Serbia's president is urging former Bosnian Serb military commander Ratko Mladic to surrender to the U.N. war crimes tribunal in The Hague for his role in the Bosnian war and the massacre of more than 7,000 men and boys in Srebrenica 10 years ago.
Serbian President Boris Tadic told members of his Democratic Party Thursday that General Mladic should turn himself in. In his strongest statement yet, Mr. Tadic called on government institutions in Serbia to fulfill their obligations to find Mr. Mladic and extradite him to The Hague for trial on war crimes charges. The former Bosnian Serb general is accused of ordering the massacre of over 7,000 Bosnian Muslims, after Serb forces overran the U.N.-protected enclave of Srebrenica in 1995. He is believed to be hiding in Serbia.
|Serbia's president Boris Tadic (r) with Austria's President Heinz Fischer|
President Tadic, who attended Monday's memorial service marking the 10th anniversary of the Srebrenica massacre, said, without the arrest of General Mladic, Serbia cannot join NATO's Partnership for Peace program, offered to non-NATO members, or the European Union. Serbia's foreign policy is centered on joining west European institutions, particularly the European Union.
Serbia has been under strong pressure for years from the European Union and the United States to turn over to the tribunal Mr.
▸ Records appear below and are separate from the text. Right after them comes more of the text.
Neural-network predictions for materials that may not exist:

VCoGa2 (I4/mmm) was studied in ML-r2SCAN meta-GGA, where its volume equals 13 Å³ per atom.
Be6V2P3PtRh9 (Pnnm) was studied in ML-GGA-PBEsol, where its net moment equals 0.00 μB per atom.
RbSmCdSe3 (Cmcm) was studied in ML-r²SCAN+rVV10 and r²SCAN, where its total infrared intensity equals 990 km/mol.
a TiSe2(0001)/tetragonal GeO2(100) Schottky contact was studied in ML-r²SCAN+rVV10 with HSE06 band edges (remark: this method failed a lab check), where its hole barrier equals 3.6 eV.
Pd3SnSb (C2/m) was studied in ML-r2SCAN meta-GGA, where its states at Fermi level with spin-orbit coupling equals 0.34 per eV per atom.
Within ML-r2SCAN meta-GGA, NbNi3 intermetallic (No. 187) is found to have a net moment of 0.00 μB per atom.
cesium lithium copper chloride (CsLiCu2Cl4) (No. 23) was studied in ML-r²SCAN+rVV10 shifted to the HSE06 gap, where its refractive index at 589 nm (along c) equals 1.7.
Within ML-r2SCAN meta-GGA, LaS5H9O8N2 (No. 5) is found to have a gap slope with pressure of 38 meV/GPa.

compound  case  method  remark  defect formation energy at mid-gap under the most favorable growth conditions [eV]
zircon-type HfSiO4  Cu interstitial (Cu(i))  an ML model of the study of a defect (r2SCAN, against HSE06's band edges)  further charges may be stable  3.87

Surrogate-model predictions (not calculations).

With ML-r2SCAN meta-GGA, we obtain for ThMnIn [P-62m] a plasma frequency along the direction where it is lowest of 1.67 eV.

Calculations on LaMn4Ca2 [P4_2/mnm] with ML-r2SCAN meta-GGA yield a plasma frequency along the direction where it is lowest of 1.12 eV.

With ML-r2SCAN meta-GGA, we obtain for Y6PtSb2 [P-62m] a plasma frequency along the direction where it is lowest of 1.36 eV.

Calculations on Li3Al8Cu3Ir4 [Pc] with ML-r2SCAN meta-GGA yield a plasma frequency along the direction where it is lowest of 2.94 eV.

With ML-r2SCAN meta-GGA, we obtain for Ba2Sr [Fmmm] a plasma frequency along the direction where it is lowest of 1.59 eV.

With ML-r2SCAN meta-GGA, we obtain for YPt2Zn [P4/mmm] a plasma frequency along the direction where it is lowest of 4.92 eV.

With ML-r2SCAN meta-GGA, we obtain for Y2CuSn8 [P4/mmm] a plasma frequency along the direction where it is lowest of 4.72 eV.

Calculations on Sc2Os3Ir [P6_3/mmc] with ML-r2SCAN meta-GGA yield a plasma frequency along the direction where it is lowest of 3.19 eV.

Calculations on Co3P2 [R-3m] with ML-r2SCAN meta-GGA yield a plasma frequency along the direction where it is lowest of 3.22 eV.

Calculations on CaVC [P4/nmm] with ML-r2SCAN+rVV10 yield a plasma frequency along the direction where it is lowest of 1.23 eV.

With ML-r2SCAN meta-GGA, we obtain for Ba3La2Al2 [C2/m] a plasma frequency along the direction where it is lowest of 1.14 eV.

With ML-r2SCAN meta-GGA, we obtain for Hf2CS2 [P-3m1] a plasma frequency along the direction where it is lowest of 0.50 eV.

Mladic and Bosnian Serb war-time leader Radovan Karadzic.
The Serbian president's appeal for Mr. Mladic's surrender indicates that Serbia may be more willing than in the past to cooperate with the Hague tribunal. And, in recent weeks, tribunal and U.S. officials have indicated they see a change in Serbia's attitude toward the tribunal.
Visiting Dutch Foreign Minister Bernard Bot, in separate meetings with Mr. Tadic, Prime Minister Vojislav Kostunica and Foreign Minister Vuk Draskovic, repeated the west's insistence that General Mladic be sent to The Hague.
Media analyst and publisher Bratislav Grubacic says, after years of delay, the Serbian government is preparing the public for the apprehension of General Mladic. Mr. Grubacic says, with some Serbs moving beyond denial and recognizing that atrocities were committed by Serbs at Srebrenica, support for General Mladic has dropped significantly.
"I don't think Mladic's transfer would provoke any dramatic consequences [or protests]," he said. "Simply saying, I think mentally, the situation in Serbia really has improved, compared to five or six years ago."
Until recently, many Serbs regarded General Mladic as a patriot, unfairly targeted by Western countries hostile to Serbia. That perception, say many analysts in Belgrade, has changed since the beginning of June, when Serb television showed a video of Serb paramilitaries killing unarmed Muslims near Srebrenica. War crimes tribunal prosecutor Carla Del Ponte says the Serbian government has promised to have General Mladic in The Hague by the end of this year.